You are viewing a plain text version of this content. The canonical link for it is here.
Posted to users@pdfbox.apache.org by Mark Kerzner <ma...@gmail.com> on 2009/07/23 20:44:54 UTC

PDFBox to pdftohtml comparison?

Hi,
I have compared the PDFBox-to-text to the pdftohtml (in Linux) - then to
text conversion, and I found the second one a little clearer. For example,
the bottom lines in a PDF (Copyrights, etc) were combined into one line by
the PDFBox conversion, and had three separate pieces in the other way.

I am using the last stable PDFBox jar, which dates back to 2006, and the
pdftohtml utility is from about the same time, so I can understand this.

My question then is twofold: does the comparison make sense, and should I
use the pdftohtml combined with text converter, or should I try to build the
latest from SVN?

Thank you,
Mark

Re: PDFBox to pdftohtml comparison?

Posted by Mark Kerzner <ma...@gmail.com>.
Thanks, will do

On Thu, Jul 23, 2009 at 11:51 PM, Daniel Wilson <
williamstonconsulting@gmail.com> wrote:

> Iain is absolutely right.  The latest code in SVN has LOTS of improvements
> -- and is pretty stable in its own right.
> Daniel
>
> On Thu, Jul 23, 2009 at 5:01 PM, Iain Clapham
> <ia...@googlemail.com>wrote:
>
> > Mark,
> >
> > Have you upgraded to the latest FontBox ? now at 0.8
> >
> > I think it is a good idea to pull the latest SVN ( then you can hack away
> > at the nice Java code :~))
> >
> > Cheers +++ Iain
> >
> >
> > Mark Kerzner wrote:
> >
> >> Hi,
> >> I have compared the PDFBox-to-text to the pdftohtml (in Linux) - then to
> >> text conversion, and I found the second one a little clearer. For
> example,
> >> the bottom lines in a PDF (Copyrights, etc) were combined into one line
> by
> >> the PDFBox conversion, and had three separate pieces in the other way.
> >>
> >> I am using the last stable PDFBox jar, which dates back to 2006, and the
> >> pdftohtml utility is from about the same time, so I can understand this.
> >>
> >> My question then is twofold: does the comparison make sense, and should
> I
> >> use the pdftohtml combined with text converter, or should I try to build
> >> the
> >> latest from SVN?
> >>
> >> Thank you,
> >> Mark
> >>
> >>
> >>
> >
> >
>

Re: PDFBox to pdftohtml comparison?

Posted by Daniel Wilson <wi...@gmail.com>.
Iain is absolutely right.  The latest code in SVN has LOTS of improvements
-- and is pretty stable in its own right.
Daniel

On Thu, Jul 23, 2009 at 5:01 PM, Iain Clapham
<ia...@googlemail.com>wrote:

> Mark,
>
> Have you upgraded to the latest FontBox ? now at 0.8
>
> I think it is a good idea to pull the latest SVN ( then you can hack away
> at the nice Java code :~))
>
> Cheers +++ Iain
>
>
> Mark Kerzner wrote:
>
>> Hi,
>> I have compared the PDFBox-to-text to the pdftohtml (in Linux) - then to
>> text conversion, and I found the second one a little clearer.

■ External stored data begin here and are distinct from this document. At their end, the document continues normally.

Relaxed structures: P63/mmc MoSe2(0001) on F-43m BeS(111)B

4 cells of MoSe2(0001) on 4 of BeS(111)B, with [1-210] along [10-1]; the film is strained by +3.9% and +3.9% in the plane and −2.1% along its normal. The learned potential PET-MAD placed the film on the substrate, for up to three pairs of terminations. DFT then relaxed up to 6 Å on each side of the interface, with the rest of the substrate held and the rest of the film rigid, and the same atoms of each slab alone.

The interface (32 Be, 16 Mo, 32 S and 32 Se atoms), relaxed in r2SCAN+rVV10:
112
Lattice="6.8798 0 0 -3.4399 5.9581 0 0 0 60.48" pbc="T T F"
Be 1.721 1.104 7.541
Be 0.097 3.919 7.54
Be 3.347 3.92 7.541
S -0.061 1.952 7.626
S 3.503 1.951 7.626
S -1.717 4.966 7.646
S 1.722 5.04 7.626
Be -0.001 1.982 9.728
Be 3.446 1.982 9.728
Be 1.723 4.965 9.728
Be -1.718 4.963 9.817
S -0.001 0.001 10.462
S 3.446 0 10.461
S 1.723 2.977 10.467
S 5.162 2.973 10.462
Be 0 0 12.561
Be 3.44 0 12.561
Be -1.72 2.979 12.561
Be 1.72 2.979 12.561
S 1.72 0.993 13.263
S 5.16 0.993 13.263
S 0 3.972 13.263
S 3.44 3.972 13.263
Be 1.72 0.993 15.369
Be 5.16 0.993 15.369
Be 0 3.972 15.369
Be 3.44 3.972 15.369
S 0 1.986 16.071
S 3.44 1.986 16.071
S -1.72 4.965 16.071
S 1.72 4.965 16.071
Be 0 1.986 18.178
Be 3.44 1.986 18.178
Be -1.72 4.965 18.178
Be 1.72 4.965 18.178
S 0 0 18.88
S 3.44 0 18.88
S -1.72 2.979 18.88
S 1.72 2.979 18.88
Be 0 0 20.987
Be 3.44 0 20.987
Be -1.72 2.979 20.987
Be 1.72 2.979 20.987
S 1.72 0.993 21.689
S 5.16 0.993 21.689
S 0 3.972 21.689
S 3.44 3.972 21.689
Be 1.718 0.996 23.793
Be 5.161 0.996 23.793
Be 0 3.972 23.793
Be 3.439 3.974 23.783
S 3.439 1.987 24.464
S -1.719 4.968 24.463
S 1.718 4.968 24.464
S 0 1.988 24.568
Be 3.439 1.903 26.545
Be -1.645 5.013 26.545
Be 1.644 5.013 26.545
Be 0 1.99 26.698
S 3.439 0.005 27.338
S 1.776 3.016 27.343
S 5.104 3.016 27.342
S 3.44 5.899 27.342
Be 3.441 3.978 28.14
Se 1.724 1.008 30.397
Se 5.167 1.008 30.397
Se 0.005 3.984 30.397
Se 3.445 3.986 30.437
Mo 0.006 2 32.027
Mo 3.445 1.977 32.013
Mo -1.694 4.991 32.013
Mo 1.705 4.991 32.013
Se 1.729 1.005 33.64
Se 5.162 1.005 33.64
Se 0.006 3.991 33.64
Se 3.445 3.987 33.611
Se 0.01 2.006 36.829
Se 3.45 2.006 36.829
Se -1.71 4.986 36.829
Se 1.73 4.986 36.829
Mo 1.73 1.014 38.449
Mo 5.17 1.014 38.449
Mo 0.01 3.993 38.449
Mo 3.45 3.993 38.449
Se 0.01 2.006 40.069
Se 3.45 2.006 40.069
Se -1.71 4.985 40.069
Se 1.73 4.985 40.069
Se 1.732 1.015 43.257
Se 5.172 1.015 43.257
Se 0.012 3.994 43.257
Se 3.452 3.994 43.257
Mo 0.012 2.008 44.877
Mo 3.452 2.008 44.877
Mo -1.708 4.987 44.877
Mo 1.732 4.987 44.877
Se 1.732 1.014 46.497
Se 5.172 1.014 46.497
Se 0.012 3.993 46.497
Se 3.452 3.993 46.497
Se 0.014 2.008 49.718
Se 3.454 2.008 49.718
Se -1.706 4.987 49.718
Se 1.734 4.987 49.718
Mo 1.733 1.017 51.328
Mo 5.173 1.017 51.328
Mo 0.013 3.996 51.328
Mo 3.453 3.996 51.328
Se 0.014 2.011 52.943
Se 3.453 2.011 52.943
Se -1.706 4.99 52.943
Se 1.734 4.99 52.943

The strained slab of P63/mmc MoSe2(0001) alone (16 Mo and 32 Se atoms), relaxed in r2SCAN+rVV10:
48
Lattice="6.8798 0 0 -3.4399 5.9581 0 0 0 35.84" pbc="T T F"
Se 1.743 1.027 6.644
Se 5.183 1.027 6.644
Se 0.023 4.006 6.644
Se 3.463 4.006 6.644
Mo 0.023 2.02 8.258
Mo 3.463 2.02 8.258
Mo -1.697 4.999 8.258
Mo 1.743 4.999 8.258
Se 1.743 1.027 9.874
Se 5.183 1.027 9.874
Se 0.023 4.006 9.874
Se 3.463 4.006 9.874
Se 0.021 2.023 13.083
Se 3.461 2.023 13.083
Se -1.699 5.002 13.083
Se 1.741 5.002 13.083
Mo 1.741 1.03 14.703
Mo 5.181 1.03 14.703
Mo 0.021 4.009 14.703
Mo 3.461 4.009 14.703
Se 0.021 2.022 16.323
Se 3.461 2.022 16.323
Se -1.699 5.001 16.323
Se 1.741 5.001 16.323
Se 1.743 1.031 19.512
Se 5.183 1.031 19.512
Se 0.023 4.01 19.512
Se 3.463 4.01 19.512
Mo 0.023 2.024 21.132
Mo 3.463 2.024 21.132
Mo -1.697 5.003 21.132
Mo 1.743 5.003 21.132
Se 1.743 1.03 22.752
Se 5.183 1.03 22.752
Se 0.024 4.009 22.752
Se 3.463 4.009 22.752
Se 0.025 2.025 25.973
Se 3.465 2.025 25.973
Se -1.695 5.004 25.973
Se 1.745 5.004 25.973
Mo 1.744 1.033 27.582
Mo 5.184 1.033 27.582
Mo 0.024 4.012 27.582
Mo 3.464 4.012 27.582
Se 0.025 2.027 29.197
Se 3.465 2.027 29.197
Se -1.695 5.007 29.197
Se 1.745 5.007 29.197

The interface (32 Be, 16 Mo, 32 S and 32 Se atoms), relaxed in r2SCAN+rVV10:
112
Lattice="6.8798 0 0 -3.4399 5.9581 0 0 0 61.44" pbc="T T F"
S 3.459 2.033 6.558
Be 3.447 1.997 8.432
Be 0.004 2.036 9.159
Be -1.67 4.938 9.16
Be 1.678 4.935 9.158
S 3.445 0.038 9.43
S 1.755 2.959 9.443
S 5.135 2.96 9.442
S -3.435 5.955 9.373
Be -1.714 2.978 11.592
Be 1.723 2.978 11.593
Be -3.437 5.956 11.611
Be 0.004 5.957 11.587
S 1.722 0.99 12.25
S 5.165 0.99 12.25
S 0.005 3.972 12.261
S 3.444 3.972 12.251
Be 1.72 0.993 14.376
Be 5.16 0.993 14.376
Be 0 3.972 14.376
Be 3.44 3.972 14.376
S 0 1.986 15.078
S 3.44 1.986 15.078
S -1.72 4.965 15.078
S 1.72 4.965 15.078
Be 0 1.986 17.185
Be 3.44 1.986 17.185
Be -1.72 4.965 17.185
Be 1.72 4.965 17.185
S 0 0 17.887
S 3.44 0 17.887
S -1.72 2.979 17.887
S 1.72 2.979 17.887
Be 0 0 19.993
Be 3.44 0 19.993
Be -1.72 2.979 19.993
Be 1.72 2.979 19.993
S 1.72 0.993 20.695
S 5.16 0.993 20.695
S 0 3.972 20.695
S 3.44 3.972 20.695
Be 1.72 0.993 22.802
Be 5.16 0.993 22.802
Be 0 3.972 22.802
Be 3.44 3.972 22.802
S 0 1.986 23.504
S 3.44 1.986 23.504
S -1.72 4.965 23.504
S 1.72 4.965 23.504
Be 0.003 1.963 25.617
Be 3.443 1.983 25.605
Be -1.734 4.972 25.616
Be 1.741 4.972 25.617
S -1.7 2.984 26.312
S 1.707 2.985 26.315
S 0.004 5.936 26.312
S -3.436 5.954 26.283
Be 3.448 0.425 28.345
Be 2.102 2.756 28.346
Be 4.794 2.755 28.345
Be -3.431 5.95 28.395
S 1.71 0.974 29.171
S 5.188 0.974 29.17
S 3.449 3.986 29.172
Se -1.62 2.91 32.39
Se 1.81 2.908 32.393
Se -3.346 5.885 32.388
Se 0.093 5.877 32.39
Mo 1.814 0.919 34.002
Mo 5.254 0.919 34
Mo 0.095 3.898 34.014
Mo 3.534 3.899 34.002
Se -1.628 2.903 35.617
Se 1.818 2.903 35.618
Se -3.346 5.884 35.614
Se 0.095 5.887 35.617
Se 0.108 1.9 38.795
Se 3.548 1.9 38.795
Se -1.612 4.879 38.795
Se 1.828 4.879 38.795
Mo 1.828 0.907 40.415
Mo 5.268 0.907 40.415
Mo 0.108 3.886 40.415
Mo 3.548 3.886 40.415
Se 0.108 1.899 42.035
Se 3.548 1.899 42.035
Se -1.612 4.878 42.035
Se 1.828 4.878 42.035
Se 1.83 0.908 45.223
Se 5.27 0.908 45.223
Se 0.11 3.887 45.223
Se 3.55 3.887 45.223
Mo 0.11 1.901 46.843
Mo 3.55 1.901 46.843
Mo -1.61 4.88 46.843
Mo 1.83 4.88 46.843
Se 1.831 0.907 48.464
Se 5.27 0.907 48.464
Se 0.111 3.886 48.464
Se 3.55 3.886 48.464
Se 0.112 1.901 51.685
Se 3.552 1.901 51.685
Se -1.608 4.88 51.685
Se 1.832 4.88 51.685
Mo 1.831 0.91 53.294
Mo 5.271 0.91 53.294
Mo 0.111 3.889 53.294
Mo 3.551 3.889 53.294
Se 0.112 1.904 54.909
Se 3.552 1.904 54.909
Se -1.608 4.883 54.909
Se 1.832 4.883 54.909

For example,
>> the bottom lines in a PDF (Copyrights, etc) were combined into one line by
>> the PDFBox conversion, and had three separate pieces in the other way.
>>
>> I am using the last stable PDFBox jar, which dates back to 2006, and the
>> pdftohtml utility is from about the same time, so I can understand this.
>>
>> My question then is twofold: does the comparison make sense, and should I
>> use the pdftohtml combined with text converter, or should I try to build
>> the
>> latest from SVN?
>>
>> Thank you,
>> Mark
>>
>>
>>
>
>

Re: PDFBox to pdftohtml comparison?

Posted by Iain Clapham <ia...@googlemail.com>.
Mark,

Have you upgraded to the latest FontBox ? now at 0.8

I think it is a good idea to pull the latest SVN ( then you can hack 
away at the nice Java code :~))

Cheers +++ Iain

Mark Kerzner wrote:
> Hi,
> I have compared the PDFBox-to-text to the pdftohtml (in Linux) - then to
> text conversion, and I found the second one a little clearer. For example,
> the bottom lines in a PDF (Copyrights, etc) were combined into one line by
> the PDFBox conversion, and had three separate pieces in the other way.
>
> I am using the last stable PDFBox jar, which dates back to 2006, and the
> pdftohtml utility is from about the same time, so I can understand this.
>
> My question then is twofold: does the comparison make sense, and should I
> use the pdftohtml combined with text converter, or should I try to build the
> latest from SVN?
>
> Thank you,
> Mark
>
>